Marie: You didn't think I'd catch on to you, Mr. Sleazy Man? Oh, I caught on. Oh, did I catch on! Sure, getting the two of us to wait on you hand and foot, exploiting the situation. I wish this bread was stale, I would give you a concussion!

Quote from Frank

Frank: Uh, you're right, I have been making a mess here. We'll just go over to Debra's.
Marie: What are you talking about?
Frank: Yeah, yeah, I'll get outta your hair.
Marie: No, don't be silly. Sit.
Frank: No, no, no, it's easy enough to go across the street. Come on, Ray.
Marie: No, no, no. Why would you do that? You know what you need? Grilled cheese.
Frank: Double cheese? No crust?
Marie: Of course. Sit. Would you like a grilled cheese, Raymond?
Ray: You got bacon?
Marie: Of course. How about you, Rob?
Robert: No, thank you.
Marie: Okay, then, two grilled cheese, coming up. [exits]
Frank: [to Ray] I love you.

Quote from Robert

Robert: Raymond around?
Debra: No, he's out buying himself a new putter.
Robert: Isn't that nice for him?
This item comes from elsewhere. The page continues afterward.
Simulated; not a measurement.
{"formula": "SrGeP", "space_group": "P4/nmm", "property": "optical response and colour of a metal", "method": {"name": "r²SCAN+rVV10", "program": "dft", "known_error": "In our tests on 21 metals, its reflectance near 633 nm missed the measured one by 4 percentage points in the median, but by 19 to 28 in copper, TiN and AuAl₂, and in an earlier test by 38 in VN."}, "notes": ["The spectrum is that of independent particles, without local fields or spin–orbit coupling. The free electrons' damping isn't calculated, but taken as 0.1 eV. The transitions between bands are smeared by 0.1 eV, and their lifetimes, which would smooth peaks and dips, are left out.", "A reflectance is a flat surface's at normal incidence, and the colour is that of its mirror reflection in daylight. They and ε are means over polarisations. The film is free-standing and has that mean ε, and the sunlight is AM1.5G. The sphere is far smaller than the wavelength, and a value for a range is a mean over photon energy.", "The lowest plasmon is taken as the first energy at which ε₁ rises through zero with an ε₂ under 2, or under 5 if that zero is sharp. The strongest peak of energy loss can lie far higher."], "structure": {"origin_choice": 2, "cell": {"a": 4.293, "c": 8.438}, "sites": [["Sr", "2c", 0.25, 0.25, 0.1846], ["Ge", "2c", 0.25, 0.25, 0.5548], ["P", "2c", 0.25, 0.25, 0.8198]], "relaxed_in": "r²SCAN+rVV10", "starting_structure": "a calculated one from the Alexandria database"}, "values": {"unscreened_plasma_energy_of_free_electrons_eV": 4.07, "least_unscreened_plasma_energy_over_polarisations_eV": 2.58, "polarisation_of_plasmon_and_onset": "across c", "lowest_plasmon_eV": 1.44, "interband_onset_eV": null, "width_of_clear_window_above_plasmon_eV": 0.08, "reflectance_percent": {"450 nm": 33, "550 nm": 40, "633 nm": 35, "650 nm": 33}, "permittivity_at_633_nm": {"ε1": 8.4, "ε2": 10}, "interband_ε2": {"0.5 eV": 0.8, "0.75 eV": 0.27, "1 eV": 1.2, "1.25 eV": 1.5, "1.5 eV": 2.3, "2 eV": 10, "3 eV": 5.5, "5 eV": 7.9}, "colour_CIELAB": {"L*": 69, "a*": -9, "b*": 7, "C*": 12}, "sunlight_absorbed_by_an_opaque_piece_percent": 56, "daylight_through_a_10_nm_film_percent": 36, "width_of_hyperbolic_range_eV": 0.7, "absorption_of_a_small_sphere_in_water_um2_per_um3": {"400 to 700 nm": 20, "700 to 1350 nm": 14}, "mean_interband_ε2_from_800_to_2500_nm": 1.1}, "ground_state": {"method": "r²SCAN+rVV10", "program": "dft", "energy_above_hull_meV_per_atom": 99, "magnetic_order": "none"}, "notes_on_the_results": {"notes": ["The free electrons' plasma energy is 4.07 eV (4.6 across c and 2.6 along c). The plasmon is given for light polarised across c, where the crystal conducts best. With the transitions between bands, the lowest plasmon lies at 1.44 eV, where that polarisation's ε₁ rises through zero and ε₂, with the free electrons' part, is 1.2. By axis, the lowest plasmons are: 1.44 eV across c and 0.64 eV along c.", "Up to 8 eV, the mean ε₂ of the transitions between bands has local peaks of 12 at 2.3 eV and 8.7 at 5.8 eV. For light polarised across c, the ε₂ of the transitions between bands is already over 1 at 0.3 eV, the lowest energy that is looked at, so no onset is given. But it falls under 1 higher up. Counting only energies below 5 eV, it stays there longest from 0.52 eV, and that stretch ends at 1.51 eV. It stays under 1 from the plasmon up to 1.51 eV, which is a clear window of 0.08 eV, less than the transitions are smeared by.", "At 633 nm, by axis, ε is 5.3 + 6.8i across c and 15 + 16i along c. Depending on the polarisation, it reflects 29% across c and 46% along c, a contrast of 17 points.", "Between 0.5 and 5 eV, a small sphere of it in water absorbs with its most prominent peak at 1.30 eV, where its cross-section for each volume is 78 μm² per μm³ and ε is −3.4 + 1.2i for the polarisation that absorbs most. The sphere's plasmon needs ε₁ near −3.5 and a small ε₂.", "From 0.69 eV to 1.39 eV the crystal is hyperbolic: ε₁ is negative for one polarisation and positive for another, and in both larger in size than ε₂. The loss matters least at 0.84 eV, where ε is −23 + 3.8i across c and 8.7 + 1.9i along c. Its lower end is set by the positive ε₁, and just beyond it ε is 2.1 + 2.2i along c. Its upper end is set by the negative ε₁, and just beyond it ε is −0.90 + 1.1i across c."]}, "run_times": {"this_property": ["r²SCAN+rVV10 single point with independent-particle optics (6 atoms, 384 k-points, 192-point k-mesh for the optics, 84 bands, k·p interpolation between the k-points): 35 s on 4 vCPUs (Intel Xeon)."]}}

So, how are you?
Debra: I'm fine.
Robert: That's good. I'm glad one of us is fine.
Debra: You're not fine, Robert?
Robert: Well, you know me. I don't do well with the tension. It gets me right in the gut. And this thing with you and my mom... Muy tensionoso.
Debra: Is that Spanish for "very tense?"
Robert: I don't know. All I know is I'm popping antacids like they're cocktail peanuts.

Quote from Debra

Ray: Hey, moonshine! Well, here she is. A little more expensive than I thought, but it'll be worth it, you know, if I ever go on a, I dunno, golf retreat or something.
Debra: Yeah, that's nice. Let me ask you something, Ray. How long did you think you'd be able to use me and your Mom?
Ray: How's that?
Debra: You didn't think I was smart enough to see what you were doing?
Ray: I don't- What are you talking about?
Debra: Don't play dumb with me!
Ray: I'm not, this is how I am!
Debra: You know, you're not exactly subtle. Sitting there like some Roman emperor. "Bring me my pizza!" "Serve me my wine!" "Pretend you're a lonely nurse!"